The Real Tragedy of Design Education: A response Jony Ive's statements




“So many of the designers that we interview don't know how to make stuff, because workshops in design schools are expensive and computers are cheaper. That's just tragic, that you can spend four years of your life studying the design of three dimensional objects and not make one.” - Jony Ive



"Design Education is Tragic Says  Jony Ive"

This is the quote from Apple industrial designer Jonathan Ive being shared this past week.  You can read the full article about his recent talk in the UK. As a design educator I have two different responses, one is to the content of his message and secondly to the messenger that it is coming from.

First off, the statement is a broad generalization of every design school in the world, which is unfair.  Design schools are quite different from each other, each with it own focus and philosophy of educational methodology. Although this generalization is his perception based on the portfolios that he has seen.  And when one views many portfolios, they start to all look the same, and slick CAD photorealistic renderings tend to blur together and lose their impact.


Which leads me to the thrust of Ive’s argument, which is that today's students aren’t making enough, modeling things, physical things, with their hands.  If we generalize all industrial design (ID) schools together, then yes I would agree, but in some schools, like my own, that is not true.

If you go back to the history of ID education in the USA, it’s foundation was a collusion of sculpture, engineering and industry.  These distinct forces collide and compete for dominance within any design. Utility, structure, economy and  beauty.  But sculpture,  three dimensional form, was always a key component. But how do you teach an understanding of form? How do you develop a  sensitivity to visual relationships in space?  I think that this is the key question that Rowena Reed Kostellow asked when forming her curriculum at Carnegie Institute and Pratt Institute in the 1940s.  And her answer was that students need to manipulate forms, by hand, in three dimensional space.  They need to do this with deliberate intention, with constraints and extreme sensitivity to proportions, and how we perceive and approach objects.

Not a CAD model - spatial form abstraction by Western ID student


This means making forms with your hands, many forms, out of paper, foamcore, wood, foam, clay, wire, cardboard, etc.  Which is what we do at Western, in many classes and studios.  It’s hard, and it’s messy, it’s frustrating, and it’s time consuming, but ultimately it works.  As a student myself at Pratt I didn’t really understand what I was doing or why it was relevant, until much later. That’s when I really appreciated it.

On the other hand there’s the lure of CAD modelling and rendering.  You can create anything you can imagine and regardless of physics you can make it look like a real photograph of an imaginary object.  It’s clean, it’s fast, and it looks great on the screen.  A shortcut to beautiful images that you can drop right into your portfolio!  

also not a CAD model - Reading bench by Larisa Schulz, Western ID student, now designer at Ziba


But the problem is the lack of connection to real physical space, three dimensional visual relationships and engineering and manufacturing constraints.  I think that this is because in order to understand three dimensional form, you need to feel it, hold it in your hands and process it with your two eyes.  Something that we can’t do on the screen. (but maybe with virtual reality that will be possible). So, yes, in that respect, Ive is right.  Too many students go straight to the computer and create CAD renderings whose beauty is only two dimensional and shallow.

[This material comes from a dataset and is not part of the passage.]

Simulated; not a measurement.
{"formula": "LiP5", "space_group": "Pna2_1", "property": "lattice thermal conductivity", "of": {"temperature_K": 600}, "method": {"name": "the phonons' Boltzmann equation with three-phonon, four-phonon and isotope scattering, and wave-like tunnelling between branches, on forces from r²SCAN", "program": "The DFT code, phono3py 4.13 and FourPhonon 1.3, with our own scripts for the force constants", "known_error": "In our tests near 300 K, some in PBEsol, crystals that were too anharmonic for this method or had imaginary modes came out at 0.3 to 4 times the measured value."}, "notes": ["An element's sites are numbered in the order in which the structure lists them.", "Wavevectors q are in the reciprocal axes of the conventional cell.", "The remaining notes are on the crystal's structure and ground state.", "The gap in r²SCAN is typically 20 to 30% too narrow, by our tests."], "caution": "Some of these results are doubtful; see the notes after them.", "values": {"conductivity_W_per_m_K": null}, "structure": {"cell": {"a": 10.52, "b": 6.689, "c": 6.588}, "sites": [["Li", "4a", 0.0781, 0.0373, 0], ["P", "4a", 0.0854, 0.5836, 0.3738], ["P", "4a", 0.0927, 0.5953, 0.858], ["P", "4a", 0.1304, 0.1105, 0.6306], ["P", "4a", 0.1915, 0.4459, 0.1154], ["P", "4a", 0.1919, 0.4214, 0.6154]], "relaxed_in": "r²SCAN", "starting_structure": "a measured one from the Crystallography Open Database"}, "ground_state": {"method": "r²SCAN", "program": "dft", "energy_above_hull_meV_per_atom": 13, "magnetic_order": "none"}, "notes_on_the_results": {"notes": ["The conductivity isn't settled, since at 600 K the calculated widths of its phonons are on average 27.3% of their frequencies, counting none as over 100%, and we trust this perturbation theory only up to 8%. Without four-phonon scattering, whose calculated rates are unsure once they are so high, the mean width would be 8.9%. The fitted force constants give no imaginary phonon.", "The solution itself came to 0.56 W/(m K), as a mean over directions. That and the figures below may be far off, and count as no values. In our tests, crystals that were too anharmonic mostly came out at 0.4 to 0.9 times their measured conductivities, but CuI at 4 times. The force constants were fitted to the forces in 70 randomly displaced supercells, with Born charges found by perturbation theory with r²SCAN.", "By direction, the solution came to 0.60 W/(m K) along a, 0.37 along b and 0.70 along c.", "The heat capacity is 2.05 MJ/(m³ K). In displacements as large as classical thermal motion's, the cubic forces are 23% of the harmonic ones. The strongest bonds set that figure, which says little of a loosely held atom. Over all the modes, most of which carry little heat, the phonons' widths are on average 27.3% of their frequencies, and would be 8.9% without four-phonon scattering. Four-phonon collisions make 54% of the scattering of those that carry the heat.", "Half of the heat is carried by phonons below 170 cm⁻¹, and nine tenths below 452, in a spectrum that reaches 493 and whose widest gap runs from 300 to 353. Half is carried by free paths of over 0.52 nm, in modes that hold 3.5% of the heat capacity. Half is carried by phonons that are faster than 1.6 km/s, and half by those that live longer than 0.41 ps. These medians follow whichever modes still carry the heat, so more scattering can raise them.", "By frequency, in steps of 50 cm⁻¹ from zero, the shares of the heat are 33, 6, 8, 19, 11, 4, 0, 1, 8 and 10%. By branch, counted from the lowest at each wavevector, the first 6 carry 10, 22, 3, 1, 1 and 1%, and the other 66 together 62%.", "These are the 8 modes with the largest shares of the heat on this mesh of 245 wavevectors, each with its number of equivalent wavevectors, its frequency, speed and lifetime, and their joint share: branch 2 at q = (1/5, 0, 0), ×2, 25 cm⁻¹, 3.8 km/s, 6.5 ps, 8.5%; branch 2 at q = (0, 0, 1/7), ×2, 28 cm⁻¹, 3.9 km/s, 3.0 ps, 5.0%; branch 2 at q = (1/5, 0, 1/7), ×4, 38 cm⁻¹, 3.4 km/s, 1.2 ps, 2.5%; branch 1 at q = (1/5, 0, 0), ×2, 15 cm⁻¹, 2.3 km/s, 4.8 ps, 2.5%; branch 1 at q = (0, 0, 1/7), ×2, 19 cm⁻¹, 2.5 km/s, 3.0 ps, 2.1%; branch 2 at q = (1/5, 1/7, 0), ×4, 31 cm⁻¹, 3.1 km/s, 1.1 ps, 1.9%; branch 1 at q = (1/5, 1/7, 1/7), ×8, 37 cm⁻¹, 2.9 km/s, 0.56 ps, 1.5%; branch 3 at q = (0, 1/7, 0), ×2, 34 cm⁻¹, 4.6 km/s, 0.58 ps, 1.3%. The modes nearest Γ also stand for the longer waves that the mesh misses, so their shares, and those of the lowest frequencies, depend on the mesh. The four-phonon rates are sampled at random, so the lifetime and share of a mode that is scattered mostly that way can be far off.", "It would be 62% higher without four-phonon scattering, the same with one isotope of each element, and the same by relaxation times. Tunnelling between modes gives 77% of it, or 0.43 W/(m K), which is left out of the shares of the heat above. Our own correction for the longest sound waves, which phono3py's mesh samples poorly, gives 3% of the conductivity. In grains of 100 nm, whose walls scatter every phonon, it is 0.55 W/(m K), or 98% as much. That includes 0.43 W/(m K) of tunnelling, which was calculated again with the walls' scattering added to the modes' widths. Of the heat in those grains, tunnelling aside, half is carried below 176 cm⁻¹ and nine tenths below 455, and the lowest three branches carry 33%. With tunnelling, the conductivity within such a grain is 0.59 W/(m K) along a, 0.37 along b and 0.70 along c. Tunnelling isn't calculated again for the mean values without four-phonon scattering and with one isotope of each element, but is held at 0.43 W/(m K).", "By the fitted force constants, the lowest optical mode at Γ is 53 cm⁻¹, with 56% of its kinetic energy on P (19% on P2 and 15% on P4) and 44% on Li; and the lowest mode of the waves that double the cell, at q = (1/2, 0, 0), is 37 cm⁻¹, moving the atoms mostly along b, with 92% of its kinetic energy on P (21% on P3 and 20% on P5). Under 40 cm⁻¹ the fit can be off by tens of cm⁻¹, and can hide a weak instability. A mode can be low because its atoms are heavy, so these shares needn't show which atom is held most loosely.", "At 600 K its phonons are strongly damped. Heat then also shifts their frequencies, which is left out, and can change the value by a third or more.", "A separate calculation of its harmonic spectrum, by frozen waves, found no imaginary mode at its own wavevectors."]}, "run_times": {"this_property": ["Drawing of randomly displaced supercells: 3 s on 4 vCPUs (AMD EPYC).", "r²SCAN single point, 74 runs: from 7 s (96 atoms, 4 k-points) to 39 s (120 atoms, 12 k-points) on 16 vCPUs (AMD EPYC), summing to 18 min.", "r²SCAN DFPT permittivity and Born charges with their ground state (24 atoms, 36 k-points, further k-points of its own for the field's response): 72 s on 16 vCPUs (AMD EPYC).", "phono3py and FourPhonon, phonon Boltzmann transport with three-phonon scattering and randomly sampled four-phonon processes, after a fit of force constants to given forces (24 atoms, 245 three-phonon q-points): 5.7 min on 16 vCPUs (AMD EPYC).", "Together these used 6.7 vCPU-hours."]}}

My second issue is with the messenger.  Sir Jonathan Ive is isolated in his ivory Apple tower.  Even when invited multiple times by the IDSA, he declines to participate in any design education or design community event in the US. No conferences, no talks, no presentations, no volunteering, no meetings, no portfolio reviews, nothing.  I was on the Board of IDSA, so I know that we tried. Many of the top industrial designers in the US are involved and respected members of the design community, so there isn’t much excuse. So, when he complains about the state of design education, they ring hollow to us as a community of designers.  Because he has separated himself, as some holy royal who won’t lower himself to  associate with the rest of us.

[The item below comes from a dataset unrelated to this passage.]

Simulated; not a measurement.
{"formula": "Sc2In4O9", "space_group": "P-3c1", "property": "doping limits", "method": {"name": "r²SCAN supercells of the charged native defects, at one k-point, corrected for their size, and set against HSE06's band edges", "program": "VASP 6.6.1, with our DFT code for the band edges and the permittivity, and pydefect 0.10.1 for the correction", "known_error": "Where two crystals' limits differed by 0.75 eV or more, the one with the lower value had reached the higher measured carrier density in 26 of 26 p-type pairs, mostly against three oxides, and 36 of 47 n-type ones, and in wide gaps the limits can be too hopeful by 0.7 eV or more."}, "notes": ["The limits are from vacancies of Sc, In and O; interstitial Sc, In and O; the antisites O on Sc, O on In, Sc on O, In on O and In on Sc. Net charges are in brackets, with any spin. With its electrons paired, each is taken at its usual charges, or, if it has none, at growing charges of both signs, up to one that is too great for it, and beyond 4 only as far as its ions' full charges lead. Unpaired electrons are tried where one of those states has a level for them. A listed state needn't be the defect's stable one anywhere in the gap, and at a high charge may include carriers that the host traps beside it. The supercell has 120 atoms, and its images lie 10.9 Å apart. There, at one mean-value k-point, away from Γ, VASP relaxed 100 defect structures with PBEsol, and then, with r²SCAN, each defect's best at each charge that it held. A relaxation stops, often at its first step in the second functional, once it is predicted to gain under 4 meV more in the first or 8 meV in the second, and that gain is counted. One that runs out of steps may have up to 50 meV left. The size correction (after Kumagai and Oba) uses a static permittivity of 13.3 to 15.8 by axis.", "A limit is the Fermi level at which the first of these native defects costs nothing, and says nothing of whether a dopant dissolves or is shallow.", "The remaining notes are on the crystal's structure and ground state.", "The gap in r²SCAN is typically 20 to 30% too narrow, by our tests."], "caution": "Some of these results are doubtful; see the notes after them.", "values": {"host_band_gap_eV": 4.01, "p_type_limit_above_valence_band_eV": 0.84, "n_type_limit_below_conduction_band_eV": -0.52, "growth_for_these_limits": "the best for each doping"}, "structure": {"cell": {"a": 5.441, "c": 14.524}, "sites": [["Sc", "4c", 0, 0, 0.1448], ["In", "4d", "1/3", "2/3", 0.0233], ["In", "4d", "1/3", "2/3", 0.3096], ["O", "6f", 0.2903, 0, 0.25], ["O", "12g", 0.0359, 0.3604, 0.9161]], "relaxed_in": "r²SCAN", "starting_structure": "a calculated one from the Alexandria database"}, "ground_state": {"method": "r²SCAN", "program": "our DFT code", "energy_above_hull_meV_per_atom": 41, "magnetic_order": "none"}, "notes_on_the_results": {"notes": ["Aligned by the mean electrostatic potential, HSE06's valence-band top lies 0.71 eV below r²SCAN's, and its conduction-band bottom 0.23 eV above r²SCAN's, whose gap is 3.07 eV with the supercell's settings. The chemical potentials are bounded by the crystal's competing phases, calculated in our DFT code with r²SCAN at 0 K, and by O₂ at 1000 K and 1 bar, with free energies from CODATA and the NIST-JANAF tables. Any lower form of its own formula is ignored. These energies put the crystal 41 meV per atom above its competing phases of other formulas, so it is taken as level with them, which narrows the chemical potentials' range or fixes them.", "p-type limit: 0.84 eV, counted from the valence-band top into the gap. With the Fermi level there, interstitial Sc (3+) costs nothing. This is with chemical potentials, counted from the elements at 0 K, of −7.99 eV for Sc, −2.98 eV for In and −1.10 eV for O, in equilibrium with O₂ gas at 1000 K and 1 bar, solid In₂O₃ from the Materials Project and solid Sc₂O₃ from the Materials Project.", "In that growth, with the Fermi level at the valence-band top, the formation energies, in the order in which the donors would pin it, are −2.53 eV for interstitial Sc (3+), −2.49 eV for interstitial In (3+), −1.66 eV for the O vacancy (2+), −2.83 eV for Sc on O (5+), −1.98 eV for In on O (5+), −0.94 eV for Sc on O (4+, spin 1/2), −0.75 eV for In on O (4+, spin 1/2), 0.67 eV for In on O (3+), 0.86 eV for Sc on O (3+), 1.75 eV for interstitial In (2+, spin 1/2), 0.99 eV for the O vacancy (+, spin 1/2), 4.30 eV for In on O (2+, spin 1/2), 4.84 eV for Sc on O (2+, spin 1/2), 5.34 eV for O on Sc (2+, spin 1/2), 5.87 eV for O on In (2+, spin 1/2), 5.77 eV for interstitial In (+), 5.82 eV for O on In (+, spin 1), 6.04 eV for O on Sc (+, spin 1), 7.50 eV for In on O (+) and 8.31 eV for Sc on O (+). Where a defect costs more at a greater charge, by these energies it never takes that charge with the Fermi level in the gap. Interstitial Sc (3+) has 6 O at 2.09 Å.", "n-type limit: −0.52 eV, counted from the conduction-band bottom into the gap, and so inside the band. Only with the Fermi level there would the In vacancy (3−) cost nothing. This is with chemical potentials, counted from the elements at 0 K, of −5.02 eV for Sc, 0.00 eV for In and −3.08 eV for O, in equilibrium with elemental In, solid In₂O₃ from the Materials Project and solid Sc₂O₃ from the Materials Project.", "In that growth, with the Fermi level at the conduction-band bottom, the formation energies, in the order in which the acceptors would pin it, are 1.55 eV for the In vacancy (3−), 1.99 eV for the Sc vacancy (3−), 4.77 eV for O on In (5−), 1.98 eV for interstitial O (2−), 5.87 eV for O on Sc (5−), 5.77 eV for O on In (4−, spin 1/2), 6.17 eV for O on Sc (4−, spin 1/2), 5.65 eV for O on In (3−), 4.02 eV for the In vacancy (2−, spin 1/2), 4.22 eV for the Sc vacancy (2−, spin 1/2), 6.65 eV for O on Sc (3−), 3.56 eV for interstitial O (−, spin 1/2), 7.24 eV for O on In (2−, spin 1/2), 7.71 eV for O on Sc (2−, spin 1/2), 9.44 eV for O on In (−) and 9.74 eV for O on Sc (−). Where a defect costs more at a greater charge, by these energies it never takes that charge with the Fermi level in the gap. Around the In vacancy (3−), its 6 nearest O (at first 2.13 to 2.26 Å away) move about 0.2 Å outwards.", "HSE06 often falls short in a gap this wide. DD-RSH-CAM, a hybrid whose exact exchange follows the crystal's screening in r²SCAN, puts the band edges 5.1 eV apart, by our DFT code and without spin–orbit coupling. In oxides that is often 0.5 eV or more too wide. With its edges in place of HSE06's, the same defects would give a p-type limit of 1.67 eV and an n-type limit of −0.30 eV. In our tests on four oxides and nitrides, published n-type limits lay within about 0.2 eV of DD-RSH-CAM's, and three p-type ones between the two hybrids'.", "O on Sc (3+) and O on In (3+) are left out, since each doesn't hold that charge here, and takes electrons from the valence band or from distant atoms. Sc on O (−), In on O (−), In on Sc (2−) and In on Sc (−) are left out, since each doesn't hold that charge here, and gives electrons to the conduction band or to distant atoms. Whether a defect holds a charge was tested only in PBEsol or r²SCAN, so a state that is left out might be held with the Fermi level between r²SCAN's band edge and HSE06's. The n-type limit lies beyond r²SCAN's own band edge, so such a state could pin the Fermi level sooner. A hole or an electron in a wide orbital that is made of a band's own states is taken to move with that band's edge from r²SCAN to HSE06. The formation energies above include that change, which is 0.45 eV for interstitial In (+), 0.23 eV for interstitial In (2+, spin 1/2) and 0.71 eV for O on In (2+, spin 1/2)."]}, "run_times": {"this_property": ["Our DFT code, r²SCAN single point (30 atoms, 36 k-points): 14 s on 4 vCPUs (Intel Xeon).", "Our DFT code, HSE06 single point with band energies (30 atoms, 36 k-points, bands at 2 k-points): 3.5 min on 16 vCPUs (Intel Xeon).", "Our DFT code, r²SCAN single point with band energies (30 atoms, 54 k-points, bands at 4 k-points): 11 s on 4 vCPUs (Intel Xeon 6975P-C).", "Our DFT code, r²SCAN DFPT Γ-point phonons, permittivity and Born charges with their ground state (30 atoms, 36 k-points, further k-points of its own for the field's response): 2.0 min on 16 vCPUs (Intel Xeon).", "pydefect, finite-size charge corrections, 140 runs: 1 to 5 s each on 4 vCPUs (AMD EPYC), summing to 7.2 min.", "Our DFT code, r²SCAN DFPT permittivity and Born charges with their ground state (30 atoms, 36 k-points, further k-points of its own for the field's response): 37 s on 16 vCPUs (AMD EPYC).", "Our DFT code, RPA@r²SCAN dielectric matrix at one q-point with its ground state (30 atoms, 4 k-points, 1,553 empty bands, 150 eV screening cutoff): 59 s on 16 vCPUs (AMD EPYC).", "Our DFT code, DD-RSH-CAM single point (30 atoms, 36 k-points): 61 s on 16 vCPUs (Intel Xeon 6975P-C).", "Our DFT code, DD-RSH-CAM's screened stand-in single point with band energies (30 atoms, 36 k-points, bands at 2 k-points): 2.9 min on 16 vCPUs (Intel Xeon).", "Its runs, timed or not, include those on the perfect crystal, and any on an element, but not those behind its hull of competing phases."]}}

So, if he wants to see improvement, why not do something about it?  There is an attitude among some professionals about design education, that schools are a service provider, and they aren’t doing a good job, and so they complain.  But somehow, those professionals graduated just in time, before education went downhill.  We tend to forget that we are all products of education, but our education doesn’t end upon graduation.  We continue to learn about design on the job. So we improve and forget that what we learned in school was just the beginning. Without the foundation that ID education provides, we can’t continue to build on that knowledge.

The real tragedy here is that there is a brokenness and a disconnect between education and industry.  It can’t continue to be a one way street.  Industry can’t keep adding to it’s list of demands without helping out.  Schools are struggling to pay decent wages, to maintain high tech labs and shops, to keep class sizes low, to pay for the computers and software they need.  So if you’re a design professional who is disappointed with the graduates that you're interviewing, then connect with your favorite design school, try to help out, get involved, get your company to donate to their program.  Don’t just demand more and complain, because that definitely won’t make positive change.